New UNESCO Chairs take on child and adolescent health and education

29 October 2018

As part of UNESCO’s mission to ensure better health and well-being for all children and young people, two UNESCO Chairs in Global Health and Education were officially appointed at a ceremony at UNESCO headquarters, Paris.

The new UNESCO Chairs, Clermont-Auvergne University in France and Osaka University in Japan, will support UNESCO to improve health and education outcomes for all children and adolescents. They will contribute to international research initiatives, capacity building and support for policymakers and practitioners globally, aligned to UNESCO’s Strategy on Education for Health and Wellbeing.

Speaking at the ceremony, UNESCO Assistant Director-General for Education, Stefania Giannini said: “Education and health are fundamental to the development of children and adolescents, and are also critical to the building of sustainable societies. In fact, two Sustainable Development Goals, or SDGs, as defined by the international community, are entirely devoted to them: Goal 3 for Health, and Goal 4 for Education.”

“It is for this reason that I am honoured to inaugurate these two Chairs tonight.

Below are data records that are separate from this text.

Computed values

Within r2SCAN-D4/SMD//B3LYP-D4 with 12 explicit outer waters, the loss of H⁺ from the C$_2$H$_6$NO$_2$⁺ cation to give neutral C$_2$H$_5$NO$_2$ in water (ligand, in any protonation state: acetohydroxamate) (remark: the method's mean absolute error on like measurements is 2.0 log units) is found to have a −log₁₀ K$_a$ (T = 25 °C) of 0.2.
oxygen vacancy in amorphous gallium–zinc oxide (Ga:Zn atomic ratio 5:1) (number of atoms: 174, sample index: 8, Fermi level: CBM, reference: ½O$_2$) was studied in HSE06 (remark: a learned potential made the glass; not checked against measurements), where its ΔE$_f$(min) + ΔE$_m$(long-range) for charge state +2 equals 5.16 eV.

Calculated properties

GGA-PBEsol run on BaPtSi₃ (I4mm), ε_biax = -1.5% in the (001) plane (remark: without LO-TO splitting) finished: highest optical phonon frequency at Γ = 353 cm⁻¹
MACE-MPA-0 (machine-learned potential) run on CuInSb (I4mm) (remark: without LO-TO splitting) finished: highest optical phonon frequency at Γ = 107 cm⁻¹
MACE-MPA-0 (machine-learned potential) run on ordered CuS₀.₅Te₀.₅ (I4̄2d) (remark: without LO-TO splitting) finished: highest optical phonon frequency at Γ = 279 cm⁻¹
SevenNet-l3i5 (machine-learned potential) run on HfZr4C4O (I4/mmm) (remark: without LO-TO splitting) finished: highest optical phonon frequency at Γ = 593 cm⁻¹
GGA-PBEsol run on LuAlB₂O₆ (R3̄) (remark: without LO-TO splitting) finished: highest optical phonon frequency at Γ = 1242 cm⁻¹
MACE-MPA-0 (machine-learned potential) run on MgSc2GeO6 (R3) (remark: without LO-TO splitting) finished: highest optical phonon frequency at Γ = 632 cm⁻¹
r²SCAN run on Co₂Pt₇ (Fmmm) (remark: without LO-TO splitting) finished: highest optical phonon frequency at Γ = 217 cm⁻¹
GGA-PBEsol run on AgAuCdSiSe4 (I-4) (remark: without LO-TO splitting) finished: highest optical phonon frequency at Γ = 388 cm⁻¹
GGA-PBEsol run on Mg₃LaZr₂ (P4/mmm) (remark: without LO-TO splitting) finished: highest optical phonon frequency at Γ = 256 cm⁻¹
MACE-MPA-0 (machine-learned potential) run on CsCl-type IrAl, pressure: 16 GPa (remark: without LO-TO splitting) finished: highest optical phonon frequency at Γ = 307 cm⁻¹
rVV10 run on C8H32B6CrO2 (P21/c), at 6 GPa (remark: not the ground state; without LO-TO splitting) finished: highest optical phonon frequency at Γ = 3118 cm⁻¹
HSE06 run on Hf₂AuNiCu₂In₂ (P4̄m2) (remark: without LO-TO splitting) finished: highest optical phonon frequency at Γ = 187 cm⁻¹
MACE-MPA-0 (machine-learned potential) run on Nb₂V₃Mo₂ (R3̄m) (remark: without LO-TO splitting) finished: highest optical phonon frequency at Γ = 247 cm⁻¹
GGA-PBEsol run on Sr₂GaNbO₆ (I4/m) (remark: without LO-TO splitting) finished: highest optical phonon frequency at Γ = 817 cm⁻¹
MACE-MPA-0 (machine-learned potential) run on Ge2STe (R3m), -0.75% biaxial strain in the (0001) plane (remark: doubtful: it relaxed to a cell whose proportions differ from the given one's by over 8%; without LO-TO splitting) finished: highest optical phonon frequency at Γ = 215 cm⁻¹
GGA-PBEsol run on BaLa2SnO6 (R-3) (remark: without LO-TO splitting) finished: highest optical phonon frequency at Γ = 590 cm⁻¹
MACE-MPA-0 (machine-learned potential) run on NpS₂ (P4/nmm) (remark: without LO-TO splitting) finished: highest optical phonon frequency at Γ = 306 cm⁻¹
PET-OMat-S (machine-learned potential) run on Mn₂Co₃In (Cmmm) (remark: without LO-TO splitting) finished: highest optical phonon frequency at Γ = 300 cm⁻¹
GGA-PBEsol run on AlScGe₂O₇ (C2) (remark: without LO-TO splitting) finished: highest optical phonon frequency at Γ = 916 cm⁻¹
PET-MAD-S 1.6 (machine-learned potential) run on Zr6Pb2O (P-3m1) (remark: without LO-TO splitting) finished: highest optical phonon frequency at Γ = 411 cm⁻¹
GGA-PBEsol run on ordered ZnS₀.₅Te₀.₅ (R3m) (remark: without LO-TO splitting) finished: highest optical phonon frequency at Γ = 298 cm⁻¹
r2SCAN+D4 run on Cs₂UO₄ (I4/mmm) (remark: without LO-TO splitting) finished: highest optical phonon frequency at Γ = 669 cm⁻¹
PET-OMat-S (machine-learned potential) run on Al₅PtPd₂ (I4/mmm) (remark: without LO-TO splitting) finished: highest optical phonon frequency at Γ = 346 cm⁻¹
MACE-MPA-0 (machine-learned potential) run on CoRh (P4/nmm) (remark: without LO-TO splitting) finished: highest optical phonon frequency at Γ = 218 cm⁻¹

* Cr3Al2CuSe8 (R3m): r²SCAN volume 20.7 Å³ per atom
* Sr3CaMn2O8 (P4mm): r²SCAN+U volume 12.5 Å³ per atom
* Fe(C4H4N8)(SCN)2·2H2O (P-1): r²SCAN+rVV10 volume 10.9 Å³ per atom [experiment: volume 11.85 Å³/atom (173 K, diffraction)]
* ScTeO3F (Pnna): r²SCAN volume 14.8 Å³ per atom [experiment: volume 14.60 Å³/atom (293 K, diffraction)]
* Sr3Si2P4 (C2/c): r²SCAN+rVV10 volume 24.8 Å³ per atom
* MgZnSe2 (P3m1): r²SCAN+rVV10 volume 24.2 Å³ per atom
* Al4CdSb4S (R3m): r²SCAN+rVV10 volume 28.4 Å³ per atom
* V2LiO5 (Cmc21): r²SCAN+U volume 12.5 Å³ per atom [experiment: V2LiO5 (Cmcm): volume 12.53 Å³/atom (diffraction)]
* SnV2O6 (C2/m): r²SCAN volume 11.1 Å³ per atom
* PdNiAg2O4 (P2/m): r²SCAN+U volume 12.5 Å³ per atom
* CuDy2RbSe4 (Cmcm): r²SCAN+rVV10 volume 25.7 Å³ per atom [experiment: volume 25.94 Å³/atom (diffraction)]
* ScZnAg2F7 (Imm2): r²SCAN volume 14.0 Å³ per atom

On behalf of UNESCO, I look forward to working with them as we put in place the best health and education policies and programmes for children and young people.”  

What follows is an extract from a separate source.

MgTiAg4 (Cmmm) (+0.75% uniaxial strain along [100]) was studied in DFT (r2SCAN), where its mean density of states in a window of roughly ±0.2 eV centred on EF equals 0.449 states/eV per atom, its E_strained − E_unstrained equals 0.537 meV/atom and its uniaxial normal stress (compression negative) equals 1.186 GPa. Within HSE06+D3(BJ), Te3Se4 (C2/m) (remark: doubtful: it includes the strain energy of another functional's geometry) is found to have an E_form of 0.13 eV per atom. Au2Ag2Ga (P4/mbm) (-3% uniaxial strain along [110]) was studied in MACE-MPA-0 (machine-learned potential), where its atomic volume equals 19.2 Å^3/atom. Ti2MoCo6Al3 (P4/mmm) was studied in mBEEF, where its mean density of states in a window of roughly ±0.4 eV centred on EF equals 0.446 states/eV per atom, its spin polarization near the Fermi level equals 27.42 % and its maximum local spin moment equals 1.331 μ_B. Within hybrid DFT (HSE06), fergusonite gadolinium orthoniobate (+2% biaxial strain in the (001) plane) is found to have a magnetization M of 1.17 Bohr magnetons per atom. Within DFT (r2SCAN), Au6InSb (Pmm2) (-3% uniaxial strain along [100]) is found to have an atomic volume of 18.9 Å^3/atom. Within SevenNet-l3i5 (machine-learned potential), FeIr2Rh (I-4m2) is found to have a second-order elastic constant C44 of 157.2 GPa and an isotropic Poisson ratio (VRH) of 0.328. Within rVV10, C3H20N4O10 (Fmm2) (at 3 GPa) is found to have a computed Eg (direct) of 4.879 eV. Sc2MnRh3 (Cmmm) was studied in PET-OMat-S (machine-learned potential), where its Hill-averaged shear modulus GH equals 62.37 GPa, its Hill-averaged Young's modulus equals 162.7 GPa, its isotropic Poisson ratio (VRH) equals 0.304, its longitudinal sound velocity vl (polycrystalline) equals 5.301 km s⁻¹, its S-wave velocity of the polycrystalline material equals 2.810 km s⁻¹ and its θD from the mean sound velocity equals 371.9 K. In2ZnSiO4 (C2/m) (+1.5% biaxial strain in the (001) plane) was studied in DFT (PBEsol), where its reflectance at 589 nm equals 40.83 %, its refractive index at 589 nm equals 2.976, its Im(ñ) at 589 nm equals 2.076, its refractive index at 193 nm equals 1.558 and its Im(ñ) at 193 nm equals 0.962. Pb2MgSeTe2 (I4/mmm) was studied in PET-OMat-S (machine-learned potential), where its E_form equals -0.56 eV per atom. Within SCC-DFTB+LJ (tight binding), C28H16S2 (P2_1/c) (at 3 GPa) is found to have a computed band gap Eg of 1.97 eV. LiMnIrO6 (P-31m) was studied in vdW-DF2, where its magnetization M equals 0.21 Bohr magnetons per atom. PbRu2S6 (P-31m) (at 2 GPa) was studied in DFT (r2SCAN), where its dilatation ΔV/V equals -2.018 %. Within DFT (PBEsol), Ti3Co4Ag (R-3m) is found to have a second-order elastic constant C33 of 287.8 GPa, a second-order elastic constant C44 of 41.22 GPa, an isotropic Poisson ratio (VRH) of 0.389, a longitudinal sound velocity vl (polycrystalline) of 5.675 km s⁻¹, a S-wave velocity of the polycrystalline material of 2.418 km s⁻¹ and a θD from the mean sound velocity of 349.6 K. Na2ScAsSe2S2 (P2/m) was studied in hybrid DFT (HSE06), where its atomic volume equals 21.6 Å^3/atom.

A network of universities will support the chairs, including the Chinese University of Hong Kong (Hong Kong), St Joseph University (Lebanon), Oran 1 Ahmed Ben Bella University (Algeria), Nazarbayev University (Kazakhstan), Tunis El Manar University (Tunisia), Cheikh Anta Diop de Dakar University (Senegal), Yaoundé University (Cameroun) and Félix Houphouet-Boigny University (Ivory Coast).

Supporting the work of the UNESCO Chairs, a new World Health Organization Collaborating Centre for Research in Education and Health will also commence activities, acting as a resource for knowledge production and capacity building for policy and practice, to improve the health and wellbeing of children and young people worldwide.

Organized by the National Commissions for UNESCO from France and Japan, the ceremony to appoint the new Chairs attracted more than 200 participants from 40 countries, in support of building research and knowledge dissemination around education and health.